# Problem details
From the data underneath, reproduce exactly the stretch that begins at the line with "DFT results" and ends after the line with "BEEF-vdW gives B2".

Content starts

First-principles data

PBE0 predicts that InScZnO4 in R3m, rhombohedral has a theoretical min. direct gap of 4.239 eV.

r2SCAN+rVV10 predicts that beta-MoTe2 has an atomic volume of 26.1 Å3/atom. Measurements on MoTe2 (P63/mmc) find a volume of 24.96 Å³/atom (diffraction).

DFT-r2SCAN predicts that Au substituting for Cu in IrCo2CuAl4 in R-3m (1 in 4) has a DOS within ~0.4 eV of EF of 0.327 states/eV per atom, an electron spin polarization in an energy window around EF of -14.52 % and a maximum spin magnetic moment on a single atom of 1.152 μ_B.

DFT-r2SCAN gives the (100) surface of Si3C in Pmn21, orthorhombic (5.0 Å thick film) a DOS within ~0.2 eV of EF of 0.170 states/eV per atom.

DFT-PBE predicts that the (010) surface of TiSi in Cmmm, orthorhombic (16.7 Å thick film) has a DOS within ~0.2 eV of EF of 0.672 states/eV per atom.

PBEsol+U gives Rb3Mn2Cl7 in I4/mmm, tetragonal a maximum spin magnetic moment on a single atom of 4.634 μ_B. In experiments on Rb3Mn2Cl7 (I4/mmm), the ordered moment is 4.2 μB (Sr3Ti2O7 type, for Mn, along c, grown from the melt, neutron diffraction).

DFT (LDA) predicts that the (001) surface of LiF (17.6 Å thick film) has a surface formation energy of 0.49 J m⁻². When LiF (Fm-3m) is measured, the surface energy is 0.34 J/m² (single crystal).

DFT (LDA) predicts that ordered Ga0.5Al0.5P in P3m1, trigonal has a lattice parameter a of 3.820 Å and a c of 18.89 Å.

PBE0@PBE gives a (0001) film of In2O3 (about 10 Å thick) a conduction band minimum below the vacuum level of 4.58 eV.

DFT-PBEsol gives ordered Hf0.5Zr0.5N in Pmmn, orthorhombic a DOS within ~0.2 eV of EF of 0.259 states/eV per atom, an arithmetic mean of the Voigt and Reuss shear moduli of 166.3 GPa, a Hill-averaged Young's modulus of 414.9 GPa, a Poisson's ratio (Voigt–Reuss–Hill average) of 0.247, a vL (polycrystal) of 6.812 km s⁻¹ and a polycrystalline transverse sound velocity of 3.948 km s⁻¹.

DFT (LDA) predicts that a two-dimensional (2D) nanosheet of 1T-SnSe2 (2 layers thick) has an average electron effective mass of 0.30 m_e.

DFT-HSE06 gives a sheet of Hf2ZrS2Se4 in Cm (1 layer) a conduction band minimum below the vacuum level of 4.81 eV.

HSE06@PBE predicts that Mg2GeSiN4 in I-4, tetragonal has a theoretical widest DOS gap near the Fermi level EF of 4.814 eV and a theoretical E_LUMO − E_HOMO of 4.814 eV.

PET-OMAD-S (machine-learned potential) gives In2NP in R3m an atomic volume of 20.2 Å3/atom.

DFT-r2SCAN predicts that a neutral vacant Si site (next to 9 Si, 1 Ti, 1 W and 3 Zr) in ZrTiWSi6 in P2, monoclinic (36-atom supercell, elemental reference states) has a defect formation enthalpy ΔHf of 2.23 eV.

DFT-r2SCAN predicts that BiF3 in Pm-3m, cubic has an atomic volume of 23.2 Å3/atom. Experimentally, BiF3 (Fm-3m) has a volume of 12.09 Å³/atom (295 K, diffraction).

DFT-HSE06 predicts that a neutral I-on-Br antisite in ordered CsI0.75Br0.25 in Im-3m, cubic (simulation box of 32 atoms) has a theoretical widest DOS gap near the Fermi level EF of 4.776 eV and a theoretical E_LUMO − E_HOMO of 4.776 eV.

MACE-MPA-0+D3(BJ) (machine-learned potential) predicts that the (001) surface of YNbO4 in P2/c (10.5 Å film) (remark: doubtful: the cells may differ in a second way, such as a distortion that only some of them made, so their differences needn't come from the stated change) has a surface formation energy of 1.15 J m⁻².

DFT-PBEsol gives a neutral Ge-on-Si antisite in ordered Sn0.25Ge0.625Si0.125 in P3m1, trigonal (simulation box of 32 atoms) an average nearest-neighbor outward relaxation at the defect site of 0.031 Å and a largest displacement magnitude among host-lattice atoms of 0.040 Å.

DFT-PBEsol predicts that the (110) surface of MnNiAl2 in P4/mmm, tetragonal (7.9 Å thick film) has an electron work function of 4.71 eV.

rev-vdW-DF2 predicts that a two-dimensional (2D) nanosheet of PbO in Pmn21, orthorhombic (2 layers thick) has a cleavage energy of 0.29 J m⁻².

DFT-PBEsol predicts that TaNbW2S7O in Cm has a formation enthalpy of -0.89 eV atom⁻¹.

DFT (LDA) gives the (10-10) surface of MnPdGe in P-62m, hexagonal (10.0 Å thick film) a surface formation energy of 1.80 J m⁻².

vdW-DF-cx predicts that ZrTe5 in Cmcm, orthorhombic (remark: doubtful: it includes the strain energy of another functional's geometry) has a formation enthalpy of -0.47 eV atom⁻¹.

DFT results

HSE06 predicts that barium ferrite (P6₃/mmc, No. 194) has an energy of formation of -1.85 eV per atom.
Measurements on NaSb (P21/c) find a volume of 29.80 Å³/atom (diffraction). AM05 gives NaSb (P2₁/c, No. 14) a volume of 29.7 Å³ per atom.
Experiment gives SnTe (Fm-3m) a band gap of 0.18 eV (rock salt). r2SCANh gives NaCl-type tin monotelluride a calculated band gap of 0.40 eV.
r2SCAN0 gives potassium titanyl arsenate (Pna2₁, No. 33) an electronic permittivity of 3.10.
revPBE predicts that alpha-lithium orthoborate has a calculated band gap of 5.18 eV.
Experiment gives K2EuSiSe5 (P21/c) a volume of 28.44 Å³/atom (171 K, diffraction). r2SCAN gives K2EuSiSe5 (P21/c) a volume of 28.7 Å³ per atom.
As measured, ZrRh3 (Pm-3m) has a volume of 15.06 Å³/atom (diffraction). LAK predicts that L12 ZrRh₃ has a volume of 15.9 Å³ per atom.
r2SCAN gives filled skutterudite CeRu₄Sb₁₂ a volume of 23.9 Å³ per atom.
Experimentally, MnSiO3 (P-1) has a formation enthalpy of -1320.9 kJ/mol (298 K). optB86b-vdW gives manganese metasilicate (P2₁/c, No. 14) an energy of formation of -2.33 eV per atom.
When NaF (Fm-3m) is measured, the C44 is 28.22 GPa (cubic, single crystal, 300 K). BEEF-vdW gives rock-salt NaF (Fm-3m) an elastic constant C33 of 89.9 GPa, an elastic constant C44 of 30.0 GPa and an elastic constant C66 of 30.0 GPa.
r2SCANh predicts that PbFeO(BO₃) (Pnma, No. 62) has a bulk modulus of 74 GPa.
HSE06+D3 predicts that Pd₂ZrGa (Fm-3m, No. 225) has an energy of formation of -0.91 eV per atom.
BEEF-vdW gives B2 RuGa (Pm-3m) a net moment of 0.00 μB per atom.
PBE gives Zn₂MoO₄(SeO₃) (P2₁, No. 4) a lattice constant a of 5.186 Å, a lattice constant b of 8.709 Å, a lattice constant c of 7.412 Å and a cell angle β of 99.00 degrees.
Experiment gives KTaO3 (Pm-3m) a band gap of 3.5 eV (perovskite, approximate). LC-ωPBE gives cubic potassium tantalum oxide (on the r2SCAN structure) a calculated band gap of 8.93 eV.
Experimentally, HgSe (F-43m) has a highest zone-centre phonon of 133 cm⁻¹ (90 K, Raman scattering). BLYP predicts that zincblende mercuric selenide (remark: without LO-TO splitting) has a top optical phonon of 96 cm⁻¹.
Experimentally, CoSi (P213) has a bulk modulus of 207 GPa. revTPSS predicts that B20 cobalt monosilicide has a bulk modulus of 252 GPa.
As measured, CuF2 (P21/c) has a volume of 11.45 Å³/atom (diffraction). PBEsol predicts that monoclinic cupric fluoride has a volume of 11.5 Å³ per atom.
HSE06 gives Tl-2212 (Tl2212) a calculated least direct gap of 1.80 eV.
G0W0@r2SCAN, plus r2SCAN's shift by spin-orbit coupling predicts that KAsSe₂ (Cc, No. 9) (on the r2SCAN+rVV10 structure) has a calculated band gap of 2.76 eV.
In experiments on Cs2CdGe3S8 (P212121), the band gap is 3.38 eV (orthorhombic). r2SCAN0 predicts that Cs₂CdGe₃S₈ (P2₁2₁2₁, No. 19) has a calculated least direct gap of 4.54 eV.
r2SCAN0 gives barium magnesium tantalate (P-3m1, No. 164) an electronic permittivity of 3.90.
Experimentally, La2Zr2O7 (Fd-3m) has a bulk modulus of 168 GPa (powder, synchrotron XRD in a diamond anvil cell). PBE0 gives pyrochlore lanthanum zirconate a bulk modulus of 172 GPa.
rev-vdW-DF2 gives spinel manganese thiochromite (Fd-3m, No. 227) a longitudinal speed of sound of 5.76 km/s, a transverse speed of sound of 2.98 km/s and a Debye temperature of 380 K.
Experiment gives VBO3 (R-3c) a saturation moment per atom of 0.362 μB (single crystal, static magnetisation). B3LYP predicts that calcite-type vanadium borate has a net moment of 0.40 μB per atom.
In the lab, MnPtGa (P63/mmc) shows a = 4.334, c = 5.583 Å (single crystal, 300 K, single-crystal X-ray diffraction). r2SCAN+D3 predicts that hexagonal MnPtGa has a lattice constant a of 4.309 Å and a lattice constant c of 5.534 Å.
rVV10 gives berthierite (FeSb2S4) (Pnma) a spin moment of Fe of 0.00 μB.
SCAN predicts that Cs₂AgVS₄ (Fddd, No. 70) has an energy of formation of -1.17 eV per atom.
In the lab, Pt2Si (I4/mmm) shows a volume of 15.49 Å³/atom (diffraction). r2SCAN0 predicts that tetragonal diplatinum silicide has a volume of 15.1 Å³ per atom.
r2SCANh gives Heusler Ru₂TiSn a lattice constant a of 6.231 Å.
Experiment gives SnGeS3 (P21/c) a volume of 24.47 Å³/atom (diffraction). BEEF-vdW gives SnGeS₃ (P2₁/c, No. 14) a volume of 28.4 Å³ per atom.
LAK predicts that calcium metavanadate (C2/m, No. 12) has a calculated least direct gap of 3.28 eV.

Content ends

# Result of this task
DFT results

HSE06 predicts that barium ferrite (P6₃/mmc, No. 194) has an energy of formation of -1.85 eV per atom.
Measurements on NaSb (P21/c) find a volume of 29.80 Å³/atom (diffraction). AM05 gives NaSb (P2₁/c, No. 14) a volume of 29.7 Å³ per atom.
Experiment gives SnTe (Fm-3m) a band gap of 0.18 eV (rock salt). r2SCANh gives NaCl-type tin monotelluride a calculated band gap of 0.40 eV.
r2SCAN0 gives potassium titanyl arsenate (Pna2₁, No. 33) an electronic permittivity of 3.10.
revPBE predicts that alpha-lithium orthoborate has a calculated band gap of 5.18 eV.
Experiment gives K2EuSiSe5 (P21/c) a volume of 28.44 Å³/atom (171 K, diffraction). r2SCAN gives K2EuSiSe5 (P21/c) a volume of 28.7 Å³ per atom.
As measured, ZrRh3 (Pm-3m) has a volume of 15.06 Å³/atom (diffraction). LAK predicts that L12 ZrRh₃ has a volume of 15.9 Å³ per atom.
r2SCAN gives filled skutterudite CeRu₄Sb₁₂ a volume of 23.9 Å³ per atom.
Experimentally, MnSiO3 (P-1) has a formation enthalpy of -1320.9 kJ/mol (298 K). optB86b-vdW gives manganese metasilicate (P2₁/c, No. 14) an energy of formation of -2.33 eV per atom.
When NaF (Fm-3m) is measured, the C44 is 28.22 GPa (cubic, single crystal, 300 K). BEEF-vdW gives rock-salt NaF (Fm-3m) an elastic constant C33 of 89.9 GPa, an elastic constant C44 of 30.0 GPa and an elastic constant C66 of 30.0 GPa.
r2SCANh predicts that PbFeO(BO₃) (Pnma, No. 62) has a bulk modulus of 74 GPa.
HSE06+D3 predicts that Pd₂ZrGa (Fm-3m, No. 225) has an energy of formation of -0.91 eV per atom.
BEEF-vdW gives B2 RuGa (Pm-3m) a net moment of 0.00 μB per atom.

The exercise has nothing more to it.